Self-injection locking of a gain-switched diode laser for quantum applications

The self-injection locking technique is established as a powerful method for diode laser frequency stabilization and achieving exceptional spectral purity. When a diode laser excites a mode of high-Q microresonator the backscattered wave due to Rayleigh scattering appears and enables the narrowing and frequency stabilization of the laser output. In recent studies there was reported observation of the self-injection locking regime applied to a gain-switched laser diode, revealing a dramatic spectral purification effect where the linewidth of individual comb teeth is reduced to the sub-kHz scale, comparable to a non-switched SIL laser.
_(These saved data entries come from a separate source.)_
* SrTl2O2 (No. 166): rev-vdW-DF2 calculated density 8.34 g cm⁻³, ΔE vs. competing phases -41 meV per atom
* MgCaSe2 (No. 166): r2SCAN+rVV10 net magnetic moment μ 0.00 μ_B/atom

Calculated properties

Crystal, Space group, Case, Theory, Sb isomer shift δ (vs. InSb) [mm/s], Quadrupole coupling eQV_zz at the Sb site [mm/s], Principal component of the electric field gradient at the antimony site [×10²¹ V/m²], (V_xx − V_yy)/V_zz at the Sb site
rhombohedral Hg1 I3 Sb1, R-3, antimony-121 Mössbauer spectra, r²SCAN+rVV10, -8.31, -0.47, 1.06, 0.00
MnSbTe, P3m1, 121Sb Mössbauer spectrum, r²SCAN+rVV10, -1.96, -5.41, 12.3, 0.00
tetragonal Bi2 Pt7 Rh1 Sb2, I4/mmm, antimony-121 Mössbauer spectra, DFT-r2SCAN, 0.32, 8.07, -18.4, 0.00
hexagonal As1 K4 Na2 Sb1, P-6m2, antimony-121 Mössbauer spectra, r²SCAN+rVV10, 1.25, -1.45, 3.30, 0.00
cubic Dy4 Sb3, I-43d, antimony-121 Mössbauer spectra, r²SCAN+rVV10, 1.71, -3.57, 8.15, 0.00
hexagonal Ag1 Ba1 Sb1, P63/mmc, antimony-121 Mössbauer spectra, r²SCAN+rVV10, 1.40, 6.47, -14.8, 0.00
orthorhombic Al1 Cl4 Hg2 Sb1, Pbcn, antimony-121 Mössbauer spectra, r²SCAN+rVV10, 0.47, -1.31, 2.99, 0.71
ZrTcSb, I4/mmm, 121Sb Mössbauer spectrum, DFT-r2SCAN, 2.34, 1.68, -3.83, 0.00
hexagonal As1 Hf4 P2 Sb1, P-6m2, antimony-121 Mössbauer spectra, DFT-r2SCAN, 1.57, 1.01, -2.31, 0.00
AuSnSbTe3, P21/m, 121Sb Mössbauer spectrum, r²SCAN+rVV10, -6.08, -0.64, 1.46, 0.90
Rb2SnSb2Se6, P-3, 121Sb Mössbauer spectrum, r²SCAN+rVV10, -3.75, 10.77, -24.6, 0.00
tetragonal Br3 Ca2 Sb1 Yb1, P4/mmm, antimony-121 Mössbauer spectra, r²SCAN+rVV10, 1.85, -0.05, 0.125, 0.00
First-principles data

DFT (PBEsol) run on BaCuSeO6 (space group P312), at the lattice parameters of BaCuTeO6 finished: density of states within about 0.2 eV of the Fermi level = 0.596 states/eV per atom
| Formula | Space group | System | Theory | Remark | Electron affinity (semilocal DFT) [eV] | Ionization potential (semilocal DFT) [eV] | experimental value |
|---|---|---|---|---|---|---|---|
| rhombohedral HgIn₂Se₂ | R3̄m, No. 166 | (0001) slab | r2SCAN+rVV10 | - | 4.70 | 5.45 | - |
| rhombohedral Ba₃W₂O₉ | R3̄c, No. 167 | (011̄2) slab | r²SCAN | - | 2.30 | 6.33 | - |
| UTiNb2O10 | Fddd | (001) surface | r2SCAN+rVV10 | - | 6.90 | 9.27 | - |
| trigonal Na₂Sn₄O₉ | P3̄c1, No. 165 | (101̄4) slab | r²SCAN | about 1.9 eV less on a face of like energy | 4.99 | 7.42 | - |
| monoclinic La₂Hf₃O₉ | C2/m, No. 12 | (010) slab | r2SCAN+rVV10 | a learned potential puts a cut that couldn't be used 0.31 J/m² lower; the crystal distorts in a learned potential | 1.90 | 6.03 | - |
| double perovskite Sr₂YSbO₆ | - | (001) slab | r²SCAN | from the mean of two faces 1.2 eV apart; about 1.5 eV more on a face of like energy | 0.36 | 5.23 | - |
| Ag2Ga2Te3S | C2 | (110) surface | r2SCAN+rVV10 | - | 4.31 | 5.25 | - |
| tetragonal Hg₂CdZnS₄ | I4̄2m, No. 121 | (001) slab | r2SCAN+rVV10 | - | 4.88 | 5.68 | - |
| alpha-PbO | P4/nmm | (001) surface | r2SCAN+rVV10 | - | 2.86 | 4.31 | - |
| monoclinic ZnFeSi₂O₆ | C2/c, No. 15 | (110) slab | r2SCAN+rVV10 | about 0.8 eV less on a face of like energy | 3.92 | 4.82 | - |
| thallium magnesium fluoride fluoroperovskite | - | (100) slab | r2SCAN+rVV10 | - | 1.54 | 6.11 | - |
| monoclinic HgCd₂Te₃ | Cc, No. 9 | (010) slab | r2SCAN+rVV10 | - | 4.80 | 5.40 | - |
| 4H-tin disulfide | - | (0001) slab | r2SCAN+rVV10 | - | 5.45 | 6.87 | SnS2 (P-3m1): electron affinity = 4.16 eV (single crystal, 300 K, slight surface contamination, possible band bending, XPS and IPES), ionisation energy = 6.44 eV (single crystal, 300 K, slight surface contamination, possible band bending, XPS) |
| monoclinic K₂CdSnO₄ | C2, No. 5 | (100) slab | r2SCAN+rVV10 | - | 4.33 | 6.54 | - |
| rhombohedral ZnHfF₆ | R3̄, No. 148 | (011̄2) slab | r2SCAN+rVV10 | - | 3.23 | 10.07 | - |
| orthorhombic Mg₂InSbN₄ | Pmn2₁, No. 31 | (010) slab | r2SCAN+rVV10 | - | 3.79 | 5.31 | - |
| monoclinic Cu₂CdGeTe₂Se₂ | C2, No. 5 | (100) slab | r2SCAN+rVV10 | - | 4.36 | 4.69 | - |
| beta-bismuth ferrite | Pnma, No. 62 | (100) slab | r2SCAN+U+rVV10 | about 0.4 eV less on a face of like energy | 3.79 | 6.00 | - |
| tetragonal CdZn₄O₅ | I4̄m2, No. 119 | (1110) slab | r2SCAN+rVV10 | - | 5.29 | 5.99 | - |
| trigonal Cd₂SeS | P3m1, No. 156 | (101̄0) slab | r2SCAN+rVV10 | - | 4.89 | 6.07 | - |
| rhombohedral TlBO₃ | R3̄c, No. 167 | (101̄4) slab | r2SCAN+rVV10 | - | 5.95 | 7.18 | - |
| hexagonal KZnSb | P6₃/mmc, No. 194 | (0001) slab | r2SCAN+rVV10 | about 2.4 eV more on a face of like energy | 0.42 | 1.50 | - |
| Sr2TiO4 | Pbam | (111) surface | r²SCAN | the crystal distorts in a learned potential | 0.67 | 3.74 | - |
| MgMnO₃ ilmenite | - | (0001) slab | r2SCAN+U+rVV10 | - | 3.30 | 5.92 | - |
Calculated properties

LAK on r2SCAN geometries run on a-InGaZnO4 (low density, 4.75 g/cc), O atom (bonded to 1 In and 2 Ga; 3.51 Å from the defect) at interstitial H (charge +1; as a hydroxyl; nearest metals Ga at 2.4 Å, Zn at 2.6 Å, Ga at 3.2 Å, In at 3.2 Å and Ga at 3.4 Å) (remark: such values missed their lab check; a learned potential made the glass; includes a lasting rearrangement of the glass) finished: nuclear quadrupole coupling constant C_Q of ¹⁷O = 4.45 MHz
r²SCANh predicts that SrTeO$_{3}$ (strontium tellurite) (space group #58) has a formation energy per atom of -2.07 eV per atom.
r2SCAN predicts that C40 tantalum digermanide(11$\bar{2}$1) has an E$_{surf}$ of 1.47 J/m^2.
r2SCAN predicts that In$_{2}$Pb$_{3}$S$_{6}$ (space group #12) has a bulk modulus B$_{0}$ of 51 GPa.
HSE06 gives RbSbTeSe (space group P1) a calculated energy gap of 1.37 eV.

Calculated properties

Task: estimate the PBEsol result for HgTi<sub>2</sub>I<sub>2</sub>Br<sub>2</sub> (space group C2/m, No. 12).
Answer: shear sound speed (polycrystalline) 1.329 km/s and Debye temperature from elastic constants 142.8 K

Task: estimate the r²SCAN+D3(BJ)-ATM result for NaSbTi2O6 (space group C2/m).
Answer: directionally averaged hole effective mass (harmonic mean) 1.303 mₑ

Task: estimate the r²SCAN result for BaRhAsO6 (space group P312).
Answer: largest local magnetic moment (spin contribution) 0.970 μB

Q: What does GW (G0W0 from HSE06) give for AlB<sub>2</sub>N<sub>3</sub> (space group I-4m2, No. 119) (pressure: 6 GPa)?
A: The computed smallest direct gap is 5.623 eV.

Task: estimate the r²SCAN result for PbAg<sub>2</sub>Se<sub>2</sub>Te (space group Cmc2<sub>1</sub>, No. 36).
Answer: lowest optical phonon frequency at Γ (imaginary shown as negative) 16.43 1/cm

Q: What does r²SCAN+D3(BJ) give for SnGe<sub>2</sub>As<sub>3</sub> (space group Cm, No. 8)?
A: The heat of formation is -0.05 eV atom⁻¹.

Task: estimate the LDA result for the gallium tin antimonide GaSnSb (space group P-3m1, No. 164) (uniaxial strain ε = -1.5% along [1-100]).
Answer: density of states within about 0.2 eV of the Fermi energy 0.027 states/eV per atom, strain energy per atom 1.579 meV per atom and uniaxial tensile stress (negative in compression) -1.117 GPa

As measured, Ti2N (P42/mnm) has a formation enthalpy of -397.4 kJ/mol (handbook value quoted as experimental).
Task: estimate the MACE-MPA-0 (machine-learned potential) result for the titanium nitride Ti<sub>2</sub>N (space group Cmcm, No. 63).
Answer: heat of formation -1.30 eV atom⁻¹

Computed values

Calculations on TiNi9Sn2 [P4/mmm] with r²SCAN yield a width of hyperbolic range of 0.00 eV and a mean interband ε2 from 800 to 2500 nm of 61.
Calculations on Ag2Ga3 [C2/c] with r²SCAN yield a width of hyperbolic range of 0.00 eV and a mean interband ε2 from 800 to 2500 nm of 67.
Calculations on YAg2Ga2 [P4/nmm] with r²SCAN yield a width of hyperbolic range of 0.00 eV and a mean interband ε2 from 800 to 2500 nm of 32.
With r²SCAN, we obtain for MnRh3Ge2 [P6_3/mmc] a width of hyperbolic range of 0.00 eV and a mean interband ε2 from 800 to 2500 nm of 32.
With r²SCAN, we obtain for LaPd3Ga9 [C2/m] a width of hyperbolic range of 0.00 eV and a mean interband ε2 from 800 to 2500 nm of 62.
Calculations on Pd3AuSb6Te2 [R-3] with r²SCAN yield a width of hyperbolic range of 0.00 eV and a mean interband ε2 from 800 to 2500 nm of 39.
With r²SCAN, we obtain for Ba2Cu2Zn15 [R-3m] a width of hyperbolic range of 0.00 eV and a mean interband ε2 from 800 to 2500 nm of 60.
With r²SCAN, we obtain for Au6ZnGa2 [C2/m] a width of hyperbolic range of 0.00 eV and a mean interband ε2 from 800 to 2500 nm of 64.
Calculations on Ca2Zn2Al3 [C2/m] with r²SCAN yield a width of hyperbolic range of 0.00 eV and a mean interband ε2 from 800 to 2500 nm of 34.
With r²SCAN, we obtain for Y2CuZn3 [Pmm2] a width of hyperbolic range of 0.00 eV and a mean interband ε2 from 800 to 2500 nm of 34.
With r²SCAN, we obtain for Ag2CdIn2 [C2/m] a width of hyperbolic range of 0.00 eV and a mean interband ε2 from 800 to 2500 nm of 35.
With r²SCAN, we obtain for LaNi4Cu8 [I4/mmm] a width of hyperbolic range of 0.00 eV and a mean interband ε2 from 800 to 2500 nm of 45.
Calculations on PtCu2Zn8 [Imm2] with r²SCAN yield a width of hyperbolic range of 0.00 eV and a mean interband ε2 from 800 to 2500 nm of 46.
With r²SCAN, we obtain for MgGa4Al [P-6m2] a width of hyperbolic range of 0.00 eV and a mean interband ε2 from 800 to 2500 nm of 71.
With r²SCAN, we obtain for La3Rh7Pd2 [R-3m] a width of hyperbolic range of 0.00 eV and a mean interband ε2 from 800 to 2500 nm of 54.
With r²SCAN, we obtain for Ca6Ag5Ga [Cmmm] a width of hyperbolic range of 0.00 eV and a mean interband ε2 from 800 to 2500 nm of 26.
Calculations on SrMg11Rh [C2/m] with r²SCAN yield a width of hyperbolic range of 0.00 eV and a mean interband ε2 from 800 to 2500 nm of 52.
With r²SCAN, we obtain for ScRhPtIn [I-4m2] a width of hyperbolic range of 0.00 eV and a mean interband ε2 from 800 to 2500 nm of 23.
Calculations on Au2Ge2Bi [I4/mmm] with r²SCAN yield a width of hyperbolic range of 0.00 eV and a mean interband ε2 from 800 to 2500 nm of 68.
Calculations on Sr2Ni3Ge5 [Ibam] with r²SCAN yield a width of hyperbolic range of 0.00 eV and a mean interband ε2 from 800 to 2500 nm of 38.
Calculations on La3Sb2S [Immm] with r²SCAN+rVV10 yield a width of hyperbolic range of 0.00 eV and a mean interband ε2 from 800 to 2500 nm of 1.9.
Calculations on Ca2Pt3GeSi4 [P-4m2] with r²SCAN yield a width of hyperbolic range of 0.00 eV and a mean interband ε2 from 800 to 2500 nm of 35.
With r²SCAN, we obtain for Sc5Mg4Hf [P4/mmm] a width of hyperbolic range of 0.00 eV and a mean interband ε2 from 800 to 2500 nm of 35.
Calculations on CrNiSb2 [P-3m1] with r²SCAN yield a width of hyperbolic range of 0.00 eV and a mean interband ε2 from 800 to 2500 nm of 38.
Calculations on SnMnSr [P4/nmm, No. 129] with HSEsol yield a net magnetization of 0.00 μB per atom. With r²SCAN, we obtain for CuPdCo4 [P-6, No. 174] (under uniaxial strain of +1.6% in the [11-20] direction, other dimensions fixed) a net magnetization of 1.29 μB per atom. With HSE, we obtain for α-Fe2O3 a net magnetization of 2.00 μB per atom. Experimentally, it has a saturation moment per atom of 0.002 μB (α (hematite), in a saturating field, along perpendicular to [111], weak ferromagnetic moment of canted antiferromagnet). Calculations on CoRu3Mn [I4mm, No. 107] (lattice fixed to that of MnFe3Co) with r²SCAN yield a net magnetization of 1.11 μB per atom. Calculations on Mn2BaGe2 [I4/mmm, No. 139] ((001) in-plane biaxial strain of +2%) with DFT-LDA yield a net magnetization of 0.77 μB per atom. With GGA-PBEsol, we obtain for CoMn4Ge [Cmmm, No. 65] (remark: doubtful) a net magnetization of 0.27 μB per atom. Calculations on SmTeF [P4/nmm, No. 129] with PBEsol+SOC yield a net magnetization of 1.75 μB per atom. With rMS-RPBEl, we obtain for HfFePd6 [P4/mmm] (-2.4% biaxial strain in the (001) plane) a net magnetization of 0.54 μB per atom. With HSE, we obtain for Al2IrDy [Cmcm, No. 63] (remark: not the ground state) a net magnetization of 1.35 μB per atom. Calculations on FeRu5Sn6 [C2/m] with AM05 yield a net magnetization of 0.37 μB per atom. With HSE, we obtain for CrAgP2S6 [P2/c, No. 13] (under uniaxial strain of +2.4% in the [001] direction, other dimensions fixed) (remark: not the ground state) a net magnetization of 0.30 μB per atom. With r²SCAN, we obtain for La2CoPtO6 [P21/c] (spins ferromagnetic) a net magnetization of 0.30 μB per atom. Calculations on Co4Mn3 [I4mm, No. 107] with MS1 yield a net magnetization of 2.56 μB per atom. With HSE, we obtain for FeLaC2 [Cc, No. 9] a net magnetization of 0.37 μB per atom. With GGA-PBEsol, we obtain for VGdO4 [P2/c, No. 13] (lattice fixed to that of GdTaO4) a net magnetization of 1.17 μB per atom. Calculations on NbRuCo4 [F-43m] (+1.5% biaxial strain in the (111) plane, other dimensions held) with rSCAN yield a net magnetization of 1.23 μB per atom.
According to r²SCAN, Th5Si4 in Pnma has an enthalpy of formation of -0.67 eV atom⁻¹.
At the r2SCAN+rVV10 level, a (11-23) slab of ordered Hf0.5Ti1.5S3 in R-3 shows a WF of 4.58 eV.
At the r²SCAN level, the (11-20) surface of Li6Hg3Al4SiS14 in P3 shows a surface formation energy of 0.38 J m⁻².
According to r²SCAN, a (012) slab of Ga3InGe2S2 in Pc has a surface formation energy of 0.56 J m⁻².
At the r2SCAN+D4 level, Sb2Te3 in Pnma shows a shear modulus of elasticity of 7 GPa and a Young's modulus of 20 GPa. In the lab, Sb2Te3 (R-3m) shows a shear modulus of 18 GPa (polycrystal, 300 K, resonant ultrasound) and a Young's modulus of 45 GPa (polycrystal, 300 K, resonant ultrasound).
At the r2SCAN+U level, AgMo2P3O12 in C2 shows an enthalpy of formation of -2.18 eV atom⁻¹.
At the r²SCAN level, Al5Ni8Mn7 in I4/mmm shows a cell volume per atom of 12.4 Å3/atom.
According to r²SCAN, a (001) slab of Gd5Ba2Te7 in I4/mmm has a surface formation energy of 0.27 J m⁻².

This configuration enables the generation of high-contrast, electrically tunable optical frequency combs with line spacing tunable over an immense range from 10 kHz to 10 GHz, governed solely by the radio-frequency modulation parameters. We demonstrate that this frequency can be continuously tuned. The unparalleled flexibility in tuning the comb's line spacing and bandwidth, combined with its spectral purity and high power, positions the GS-SIL laser as a compact and versatile technology. This technology is immediately relevant for a multitude of cutting-edge applications, including high-capacity coherent communications, precision spectroscopy, optical atomic clocks, quantum key distribution, biosensing, and LiDAR.